New US sanctions target several groups in the Syrian War

Turkey is a problematic ally for the US and Europe

Foundation for Defense of Democracies
By Thomas Joscelyn
Washington, August 4, 2021
New US sanctions against Syria aim to restrict cash flow to those committing atrocities in a civil war now almost one decade old.
The financial restrictions, announced July 28, by the US Treasury and State Departments target multiple groups in the Syrian War. Nobody has killed and imprisoned more Syrians than the regime under Bashar Al Assad. The US sanctions target Syrian officials overseeing Assad’s mass murder and torture machine.
“More than 14,000 detainees have died after being tortured at the hands of the Assad regime, according to the Syrian Network for Human Rights, while 130,000 Syrians are still missing or detained,” the State Department points. These prisoners are held in a network of facilities run by the Assad regime’s intelligence arms, which were targeted in the most recent measures.
The US financial sanctions target more than Assad’s henchmen. Others aim to limit the resources of extremists and jihadists backed by Turkey, a NATO ally who has developed a web of connections in the terrorist underworld.
Consider the case of Ahrar Al Sharqiya, an extremist group that has played a key role in Turkey’s military incursions into northern Syria.

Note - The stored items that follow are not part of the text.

{"formula": "Br5 H1 K6", "sg": "C2/m, monoclinic", "xc": "r2SCAN+rVV10 shifted to the HSE06 gap", "direct-transition absorption onset at α = 1 × 10⁴ cm⁻¹ [eV]": 4.96, "theoretical optical absorption onset relative to E_g [eV]": 0.16, "direct-transition absorption onset at α = 10 × 10⁴ cm⁻¹ [eV]": 5.18, "α_dir(589 nm) [per μm]": 0.00, "η_max of an ideal 0.5 μm thick solar cell (direct transitions only) [%]": 0.0}
{"formula": "C₇H₁₆NPSi", "sg": "P2₁/m, monoclinic", "xc": "r2SCAN+rVV10", "electron density-of-states effective mass [m0]": 6.7, "effective DOS N_c (T = 300 K) [cm⁻³]": 4.4e+20, "energy offset of the second conduction band from the first [eV]": 0.00, "m_h [m0]": 4.1, "hole density-of-states effective mass [m0]": 4.4, "300 K effective density of valence-band states N_V [cm⁻³]": 2.3e+20}
{"formula": "Mn1 S1 Te1", "sg": "P3m1, trigonal", "xc": "r2SCAN+rVV10", "electron occupation of the 3d subshell per manganese atom": 5.4, "occupied Mn 3d band centre relative to E_F [eV]": -3.46, "electron occupation of the 5s subshell per tellurium atom": 1.9, "occupied Te 5s band centre relative to E_F [eV]": -11.44, "electron occupation of the 5p subshell per tellurium atom": 4.2, "occupied Te 5p band centre relative to E_F [eV]": -3.07}
{"formula": "Ba2 Ni5 Sn4", "sg": "C2/m, monoclinic", "xc": "r2SCAN meta-GGA", "unscreened plasma energy of the conduction electrons [eV]": 3.10, "minimum unscreened plasma energy over polarizations [eV]": 2.11, "lowest plasmon frequency [eV]": 11.79, "−ε_1/ε_2 at 633 nm": 0.11, "opaque-surface solar absorptance α_sol [%]": 48, "fraction of daylight transmitted by a 10-nm-thick film [%]": 41}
Calculated properties

BaZn2(BO3)2 (P2_12_12_1) by HSE06 -> theoretical minimum direct band gap 5.32 eV
AlSiO3 (P-31m) by r2SCAN -> theoretical minimum direct band gap 4.69 eV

Computed values

NH2 adsorbate on 4H-SiC(0001) with a complete Si–H termination layer, coverage 1.02 per nm², reacted: NH3 (with H from the surface, on Si) | RPBE-D3//r2SCAN+rVV10 (remark: not checked against measurements; electrons probably enter the slab's conduction band, so it's sensitive to the cell and method; other products may be lower) | reactive adsorption energy from the gas (negative if exothermic): -1.36 eV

Simulation summary

## monoclinic Mn₂(CO₃)F₂ in C2
a study of an altermagnet's splitting in HSE06 (with r2SCAN's k-mesh correction) results
mean altermagnetic splitting in HSE06: 0.055 eV

## double perovskite Ca₂CrOsO₆
a test of r2SCAN's magnetic order (no splitting calculated) results
mean altermagnetic splitting in HSE06: 0.000 eV

## orthorhombic Cs₂CuBr₄ in Pnma
a test of r2SCAN+rVV10's magnetic order (no splitting calculated) results
mean altermagnetic splitting in HSE06: 0.000 eV

## CoF2 in P42/mnm
a study of an altermagnet's splitting in HSE06 (with r2SCAN+U's k-mesh correction) results
mean altermagnetic splitting in HSE06: 0.021 eV

## tetragonal K₄AlCr₂F₁₂ in P4₂/mmc
a test of r2SCAN+U's magnetic order (no splitting calculated) results
mean altermagnetic splitting in HSE06: 0.000 eV

## monoclinic Na₃TiCl₆ in P2₁/c
a test of r2SCAN+U+rVV10's magnetic order (no splitting calculated) results
mean altermagnetic splitting in HSE06: 0.000 eV

## Y4MnFe3O12 in P21/c
a test of r2SCAN's magnetic order (no splitting calculated) results
mean altermagnetic splitting in HSE06: 0.000 eV

## Ba2PrMoO6 in C2/m
a test of r2SCAN+U's magnetic order (no splitting calculated) results
mean altermagnetic splitting in HSE06: 0.000 eV

## NaV2F5 in I4mm
a study of an altermagnet's splitting in HSE06 (with r2SCAN+U's k-mesh correction) results
remark: from a coarse k-mesh
mean altermagnetic splitting in HSE06: 0.210 eV

## CrVO4 in Pnma
a study of an altermagnet's splitting in HSE06 (with r2SCAN+U's k-mesh correction) results
remark: from a coarse k-mesh
mean altermagnetic splitting in HSE06: 0.019 eV

## tetragonal MnNbO₄ in I4₁md
a test of r2SCAN's magnetic order (no splitting calculated) results
mean altermagnetic splitting in HSE06: 0.000 eV

## orthorhombic FePO₄ in Cmcm
a study of an altermagnet's splitting in HSE06 (with r2SCAN+rVV10's k-mesh correction) results
remark: from a coarse k-mesh
mean altermagnetic splitting in HSE06: 0.035 eV

## rruffite (Ca₂Cu(AsO₄)₂·2H₂O)
a test of r2SCAN's magnetic order (no splitting calculated) results
mean altermagnetic splitting in HSE06: 0.000 eV

## monoclinic NiTa₂O₆ in P2₁/c
a test of r2SCAN+U's magnetic order (no splitting calculated) results
mean altermagnetic splitting in HSE06: 0.000 eV

## orthorhombic CdMnCl₄ in Fdd2
a study of an altermagnet's splitting in HSE06 (with r2SCAN+U+rVV10's k-mesh correction) results
mean altermagnetic splitting in HSE06: 0.052 eV

## orthorhombic LiTiCl₃ in Fddd
a test of r2SCAN+U+rVV10's magnetic order (no splitting calculated) results
mean altermagnetic splitting in HSE06: 0.000 eV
Calculated properties

According to SevenNet-0 (machine-learned potential), Ti5Fe4Ga (space group P4/mmm) (remark: without LO-TO splitting) has a highest Γ-point phonon frequency of 288 cm-1. At the r²SCAN+SOC level, the C_P defect in Y8As4P3S (space group R-3m) (1 in 6) (remark: doubtful: it includes the strain energy of another functional's geometry) shows an energy of substitution of 3.4 eV. At the GGA-PBEsol level, Mg3Se2S (space group Cm) shows a calculated energy gap of 2.6 eV. According to HSE06 hybrid DFT, the neutral V_Sr defect in Sr2ZnGa4Al3 (space group P-4m2) (30-atom cell, from the pure elements) (remark: doubtful: it includes the strain energy of another functional's geometry) has an E_form of 3.1 eV. Experiment gives SrCaSn (Pnma) a volume of 35.12 Å³/atom (diffraction). According to HSE06 hybrid DFT, SrCaSn (space group Pnma) has a V/N of 35 Å3/atom. At the HSE06 hybrid DFT level, In substituting for Ca in Ca2SnO4 (space group Pbam) (1 in 8) (remark: doubtful: it includes the strain energy of another functional's geometry) shows an energy of substitution of 5.2 eV. According to optPBE-vdW, BaPt3 (space group R-3m) has a near-Fermi-level density of states (DOS, window half-width ≈ 0.2 eV) of 0.527 states/eV per atom. At the DFT-LDA level, a (0 0 1) slab of VIr2 (space group I4_1/amd) (17.3 Å film) shows a calculated energy gap of 0.0 eV. At the PBEsol+SOC level, Nb4CrFeB4 (space group P4/m) shows a net magnetization of 0.2 μ_B/atom. At the HSE06+D3(BJ) level, the As_S defect in Hf2SSe3 (space group P2/m) (1 in 4) shows an energy of substitution of 3.0 eV. According to MS0, the As_S defect in Ag2Al2STe3 (space group C2) (1 in 4) has a calculated widest band gap in the vicinity of the Fermi level of 1.252 eV and a calculated energy separation between the highest filled and lowest empty states of 0.127 eV. At the GGA-PBEsol level, a (11-20) slab of SrMg2H6 (space group P-31m) (10.2 Å film) (remark: doubtful: the cells may differ in a second way, such as a distortion that only some of them made, so their differences needn't come from the stated change) shows a surface energy per unit area of 0.5 J/m2.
First-principles data

## orthorhombic BaY₂S₄ [Pnma, orthorhombic]
r2SCAN results
r2SCAN gap without SOC: 2.13 eV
formula	space group	system	theory	remark	formation energy E_f [eV]
tetragonal Y3ZrRh4	P4/mmm	neutral zirconium-site vacancy (V_Zr), 32 atoms per supercell, pure elements as reference	r²SCAN	-	3.3
tetragonal RbMgH2F	P4/mmm	neutral interstitial magnesium (Mg_i), 40 atoms per supercell, pure elements as reference	HSE06	doubtful: it includes the strain energy of another functional's geometry	5.3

Simulation summary

Mg2SnGeO4 [Pm] by PBE+D3(BJ) (remark: doubtful: the cell and its end members may not have kept one structure) → E_mix (ref. MgSnO2 and MgGeO2, both P21/m) 16.67 meV atom⁻¹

With r2SCAN meta-GGA, we obtain for interstitial Fe paired with interstitial H (Fe_i–H_i) in Si-I (charge +1, Cs symmetry, local vibrational mode: the 2nd highest of 2, mainly a stretch of Si-H) a KE(defect H)/KE(mode) of 0.98 and an angle of the mode eigenvector to a ⟨100⟩ axis at the defect's hydrogen atom of 20 degrees.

Computed values

compound	symmetry	system	method	average volume per atom [Å^3/atom]
ScNbSi2	Pmc2_1	(001)-plane biaxial strain: -0.5%	PET-OMat-S (machine-learned potential)	16.4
r²SCAN predicts that the (001) surface of KLiO in Cmce (thickness t = 12.8 Å) has an electron affinity of 1.78 eV.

When Cs$_2$O$_8$IBr [I$\bar{4}$m2] (+1% biaxial strain in the (001) plane) is calculated with LDA, the energy relative to the unstrained structure is 0.557 meV per atom and the average in-plane stress (tensile positive) is 0.438 GPa.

Ahrar Al Sharqiya isn’t ISIS, but its Islamist agenda is obviously close enough to the former caliphate’s that ISIS cadres quickly found a new home inside the group.
Ahrar Al Sharqiya is hardly the only extremist group to garner Turkey’s favour. In a separate designation, the US Treasury Department identified Hasan Al Shaban as an Al Qaeda bag man. While working on Turkish soil, Al Shaban has overseen a financial network that moves “money from associates across North Africa, Western Europe, and North America.” This Al Qaeda financing is transferred through accounts in Turkey to support the “mujahideen” in Syria.
Another money man based in Turkey, Farrukh Furkatovitch Fayzimatov, works for the Al Qaeda offshoot Hay’at Tahrir Al Sham (HTS). He is allowed to recruit and “solicit donations” for HTS inside Turkey, even though the US, UN and Recep Tayyip Erdoğan’s government has designated HTS as a terrorist organisation.
The truth is none of this is surprising. US government departments have documented Turkey’s permissive attitude towards Al Qaeda and ISIS figures for years.
In January 2021, the Treasury Department reported that ISIS continues to rely on “logistical hubs” in Turkey. These hubs connect ISIS’s financial network in Iraq and Syria to other points globally.
In November 2019, the Treasury Department designated two brothers – Ismail and Ahmet Bayaltun – for their roles as “procurement agents” for the Islamic State. The brothers are based in Turkey and own businesses along the Syrian border. These businesses allegedly act as fronts for ISIS to move money and secure supplies.
Earlier in 2019, the US government designated members of the Rawi Network operating in Turkey. The Rawi Network originally helped Saddam Hussein’s regime evade sanctions, but became a core financial apparatus for the Islamic State.
In 2017, the Treasury Department said that another jihadist, Salim Mustafa Muhammad Al Mansur, had relocated to Turkey after serving as the Islamic State’s “finance emir” in Mosul, Iraq.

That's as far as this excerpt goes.